By Chris Adams
A hotly contested rule developed by the U.S. Department of Labor would substantially change the way the financial industry interacts with its customers, a move an advocate says is long overdue.
“The stakes couldn’t be higher,” said Micah Hauptman, financial services counsel for the Consumer Federation of America. He told fellows at the National Press Foundation that consumers have little understanding of the complicated financial products they buy – and that the people selling the products often keep consumers in the dark.
For evidence how little consumers know, take this test, which is part of the National Financial Capability Study (don’t worry if you don’t do well – the average score nationwide is only 60 percent.) He also referred journalists to a literature review conducted by the Library of Congress that assessed overall financial literacy trends.
The rule from the Department of Labor was spurred by evidence such at that detailed in this report from U.S. Sen. Elizabeth Warren, D-Mass., which shows how financial advisors often don’t act in their clients’ financial best interests. At its core, the rule would require financial advisors and planners to follow a standard that says they are acting in their clients’ best interest – that they are giving the best advice, not just suitable advice. The proposed rule applies to retirement accounts.
The financial services industry is opposed to the rule, and in the spring of 2016 filed five legal challenges to stop it. The industry generally says the Department of Labor doesn’t have the authority to impose the rule and that it did so improperly.

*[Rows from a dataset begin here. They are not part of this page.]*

- NbMo₁₄Cr in R-3, rhombohedral: ML-r2SCAN meta-GGA interband ε2 (1.5 eV) 36.9
- RuCo₂Ni₉ in P4/mmm, tetragonal: ML-r2SCAN meta-GGA interband ε2 (1.5 eV) 36.4
- Ca₂NiPdP₂ in Pmc2₁, orthorhombic: ML-r2SCAN meta-GGA interband ε2 (1.5 eV) 13.7
- Sc₂ThMgB in P4/mmm, tetragonal: ML-r2SCAN meta-GGA interband ε2 (1.5 eV) 20.9
- Y₃IrAu₂In₃ in Cmmm, orthorhombic: ML-r2SCAN meta-GGA interband ε2 (1.5 eV) 20.2
- ordered Sc₅As₁.₅P₁.₅ in P-62m, hexagonal: ML-r2SCAN meta-GGA interband ε2 (1.5 eV) 15.7
- Sr₂Au₆Ge₃ in P-62m, hexagonal: ML-r2SCAN meta-GGA interband ε2 (1.5 eV) 21.8
- Hf9Ta16N32 in F222: ML-r2SCAN meta-GGA interband ε2 (1.5 eV) 15.8
- Ti8V3Sb10N4 in C2/m: ML-r2SCAN meta-GGA interband ε2 (1.5 eV) 24.6
- SrMg₂In₄Ge in R-3m, rhombohedral: ML-r2SCAN meta-GGA interband ε2 (1.5 eV) 35.4
- ErB₂C₂ in R-3m, rhombohedral: ML-r2SCAN meta-GGA interband ε2 (1.5 eV) 3.10
- Nb4Ag2Au in P4/n: ML-r2SCAN meta-GGA interband ε2 (1.5 eV) 31.8
- HfTiZn₂In in Amm2, orthorhombic: ML-r2SCAN meta-GGA interband ε2 (1.5 eV) 25.2
- Ca₂PdSi₃ in P6/mmm, hexagonal: ML-r2SCAN meta-GGA interband ε2 (1.5 eV) 8.4
- Th₃Sc₃₃V₂RuN₃₇ in C2/m, monoclinic: ML-r2SCAN meta-GGA interband ε2 (1.5 eV) 5.35
- Y₂RhAuAl₄ in Amm2, orthorhombic: ML-r2SCAN meta-GGA interband ε2 (1.5 eV) 25.6
- Mg₃ZnGa₃ in C2/m, monoclinic: ML-r2SCAN meta-GGA interband ε2 (1.5 eV) 28.0
- NaCl-type praseodymium phosphide: ML-r²SCAN+rVV10 interband ε2 (1.5 eV) 10.2
- CePdGe₃ in I4mm, tetragonal: ML-r2SCAN meta-GGA interband ε2 (1.5 eV) 29.9
- MgNiBiRh₃ in R-3m, rhombohedral: ML-r2SCAN meta-GGA interband ε2 (1.5 eV) 35.1
- Ba₃Ti₁₄Ag₃Sn₂Se₁₆S₁₂ in R3m, rhombohedral: ML-r²SCAN+rVV10 interband ε2 (1.5 eV) 6.7
- SrPd₅Ag₇ in Imm2, orthorhombic: ML-r2SCAN meta-GGA interband ε2 (1.5 eV) 17.0
- K₂GaPd₃S₂ in P-6m2, hexagonal: ML-r2SCAN meta-GGA interband ε2 (1.5 eV) 5.80
- In₅Pt₄Cu in P4/mmm, tetragonal: ML-r2SCAN meta-GGA interband ε2 (1.5 eV) 14.4
- BaSrAg₂Au₂ in P-3m1, trigonal: ML-r2SCAN meta-GGA interband ε2 (1.5 eV) 14.1
- Ba₂Cu₃ZnP₄ in P-4m2, tetragonal: ML-r2SCAN meta-GGA interband ε2 (1.5 eV) 4.10
- Cr₁₆Sb₉As₄P₃ in Pmm2, orthorhombic: ML-r2SCAN meta-GGA interband ε2 (1.5 eV) 20.3
- Rh₃Bi₄ in C2/m, monoclinic: ML-r2SCAN meta-GGA interband ε2 (1.5 eV) 25.4
- Mg8RuIr2 in Immm: ML-r2SCAN meta-GGA interband ε2 (1.5 eV) 24.6
- MgNi4As in F-43m: ML-r2SCAN meta-GGA interband ε2 (1.5 eV) 30.0
- TiGeSe₂ in R-3m, rhombohedral: ML-r2SCAN meta-GGA interband ε2 (1.5 eV) 16.5
- Ca₃Ag₂In in Cmmm, orthorhombic: ML-r2SCAN meta-GGA interband ε2 (1.5 eV) 7.6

Hauptman said that the rule is scheduled to be implemented beginning in April 2017, with the entire rule going into effect in January 2018. If a court grants a preliminary injunction – which hasn't happened yet – that could stop the rule from being implemented.
Hauptman (who supports the rule) gave a detailed presentation of the rule, the reasons for it, the specific legal challenges to it, and the prospects for it eventually being finalized.